[Text passage]:
▼
Kindle Clippings 🆙

  • 🔗 Demo

Updated 3rd August 2024

I love to read, and if I’m reading on my Kindle then I like to highlight my favourite passages and words to create a collection of interesting information for future reference. Unfortunately, the Kindle ecosystem is quite limited on what you can do with these ‘clippings’. You can view them on the Kindle cloud reader app, and I’ve used the Clippings.io web app which enables me to organise and tag them. However, I wanted a bit more functionality such as the ability to look up word definitions, retrieve book information and an improved UX as I wasn’t too enamoured with the infinite scrolling UI.

I came across the excellent Amanuensis project which had very similar aims. The key idea behind this, and the part I was missing, was to export from Clippings.io and import them into Airtable. This finally gets them into a place you can access via an API.

I was then able to create a simple React app to read from the Airtable API. Word definitions are provided via the Wordnik API. This is a great resource and as a non-profit organisation it is well worth the $5 to get an API key and support the project at the same time.

Book information is provided by the Goodreads API. Surprisingly, the API doesn’t support CORS, so any requests initiated from a script will be denied (i.e. the API doesn’t send an Access-Control-Allow-Origin header in the response). To get around this I needed a proxy to take the request from the script and forward it to the API. There are some funky workarounds that I’ve seen to do this such as using YQL (now retired) but since I have access to Azure, I decided the easiest option was to create an Azure Function App. Function Apps have a proxy option which can be set to forward requests to any other resource.

Azure Function Proxy Setup
Azure Function Proxy Setup. Remember to use curly braces to reference request parameters.

Then it’s a simply a case of calling the Function App’s endpoint and the book information is retrieved.

Kindle Clippings Screenshot
Example of a word definition clipping.

At this current stage I’m just displaying a random clipping, the book information, and a definition if the clipping is a single word. Future features include arranging the clippings by book, navigation buttons to get the next clipping or a random clipping, retrieve more detailed book/definition information and some NLP to retrieve sentiment and keywords to do automatic tagging. The live app is available now hosted on Netlify.
▲
[Task 1]:
According to the page on Kindle Clippings, how much does it cost to get a Wordnik API key?
[Task 2]:
List the three things that the page on Kindle Clippings says the app displays at its current stage.

[Source data]:
▼
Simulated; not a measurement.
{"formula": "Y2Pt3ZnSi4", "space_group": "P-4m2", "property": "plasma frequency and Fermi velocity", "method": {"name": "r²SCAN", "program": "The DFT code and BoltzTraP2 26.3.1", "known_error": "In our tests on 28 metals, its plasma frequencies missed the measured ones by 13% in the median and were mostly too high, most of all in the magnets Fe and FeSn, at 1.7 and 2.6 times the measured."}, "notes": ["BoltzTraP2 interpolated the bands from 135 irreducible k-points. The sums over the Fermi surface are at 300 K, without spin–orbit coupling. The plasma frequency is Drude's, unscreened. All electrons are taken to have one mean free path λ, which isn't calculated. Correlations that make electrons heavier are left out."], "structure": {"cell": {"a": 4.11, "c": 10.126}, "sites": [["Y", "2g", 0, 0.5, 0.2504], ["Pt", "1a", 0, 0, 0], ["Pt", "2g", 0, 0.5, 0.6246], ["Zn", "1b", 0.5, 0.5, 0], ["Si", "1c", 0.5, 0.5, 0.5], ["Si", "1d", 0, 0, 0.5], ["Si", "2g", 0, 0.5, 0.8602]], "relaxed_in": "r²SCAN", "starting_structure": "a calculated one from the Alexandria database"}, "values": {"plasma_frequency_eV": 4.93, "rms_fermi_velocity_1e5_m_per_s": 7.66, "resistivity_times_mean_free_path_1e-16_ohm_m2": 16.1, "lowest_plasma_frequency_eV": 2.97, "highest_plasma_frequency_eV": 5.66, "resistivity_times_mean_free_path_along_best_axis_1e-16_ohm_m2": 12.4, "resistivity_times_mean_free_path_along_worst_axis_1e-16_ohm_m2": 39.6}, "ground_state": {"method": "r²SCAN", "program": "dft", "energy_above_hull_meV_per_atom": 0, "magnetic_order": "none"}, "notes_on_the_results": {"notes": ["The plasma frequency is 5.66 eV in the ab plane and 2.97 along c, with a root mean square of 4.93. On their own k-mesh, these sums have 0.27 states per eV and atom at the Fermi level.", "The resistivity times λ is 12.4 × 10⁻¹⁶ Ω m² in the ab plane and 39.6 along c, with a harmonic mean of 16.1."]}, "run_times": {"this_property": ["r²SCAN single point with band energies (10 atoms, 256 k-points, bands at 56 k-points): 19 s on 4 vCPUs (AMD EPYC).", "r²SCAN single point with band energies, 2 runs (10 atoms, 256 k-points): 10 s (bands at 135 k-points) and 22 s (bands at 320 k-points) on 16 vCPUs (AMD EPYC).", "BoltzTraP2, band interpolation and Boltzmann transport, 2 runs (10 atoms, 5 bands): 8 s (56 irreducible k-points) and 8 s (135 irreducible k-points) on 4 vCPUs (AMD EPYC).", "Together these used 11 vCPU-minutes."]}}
▲
▼
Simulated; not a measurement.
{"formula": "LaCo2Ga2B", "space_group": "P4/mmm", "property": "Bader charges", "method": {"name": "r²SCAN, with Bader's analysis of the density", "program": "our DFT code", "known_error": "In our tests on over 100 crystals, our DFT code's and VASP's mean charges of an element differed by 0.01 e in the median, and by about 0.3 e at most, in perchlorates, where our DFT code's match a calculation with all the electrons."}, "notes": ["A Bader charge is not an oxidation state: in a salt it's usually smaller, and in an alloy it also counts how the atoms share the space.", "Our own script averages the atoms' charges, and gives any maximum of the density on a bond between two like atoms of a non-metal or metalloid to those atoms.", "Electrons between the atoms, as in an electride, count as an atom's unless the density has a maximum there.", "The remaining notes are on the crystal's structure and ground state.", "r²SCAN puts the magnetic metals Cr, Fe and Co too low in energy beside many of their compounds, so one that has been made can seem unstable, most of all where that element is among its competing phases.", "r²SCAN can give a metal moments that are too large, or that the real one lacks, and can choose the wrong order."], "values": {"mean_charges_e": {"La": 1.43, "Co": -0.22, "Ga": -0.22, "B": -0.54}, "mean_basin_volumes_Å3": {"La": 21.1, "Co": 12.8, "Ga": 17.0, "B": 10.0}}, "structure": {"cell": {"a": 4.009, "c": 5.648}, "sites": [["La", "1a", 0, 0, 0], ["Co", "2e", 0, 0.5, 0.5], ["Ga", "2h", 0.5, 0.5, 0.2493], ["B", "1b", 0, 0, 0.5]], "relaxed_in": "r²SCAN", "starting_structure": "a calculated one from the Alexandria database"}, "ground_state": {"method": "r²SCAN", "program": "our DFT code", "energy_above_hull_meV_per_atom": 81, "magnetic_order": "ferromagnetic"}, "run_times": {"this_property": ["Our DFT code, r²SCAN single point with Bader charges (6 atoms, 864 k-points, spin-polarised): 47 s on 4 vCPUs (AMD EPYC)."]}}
▲
[Task solution 1]:
It costs $5.

[Task solution 2]:
- A random clipping
- The book information
- A definition if the clipping is a single word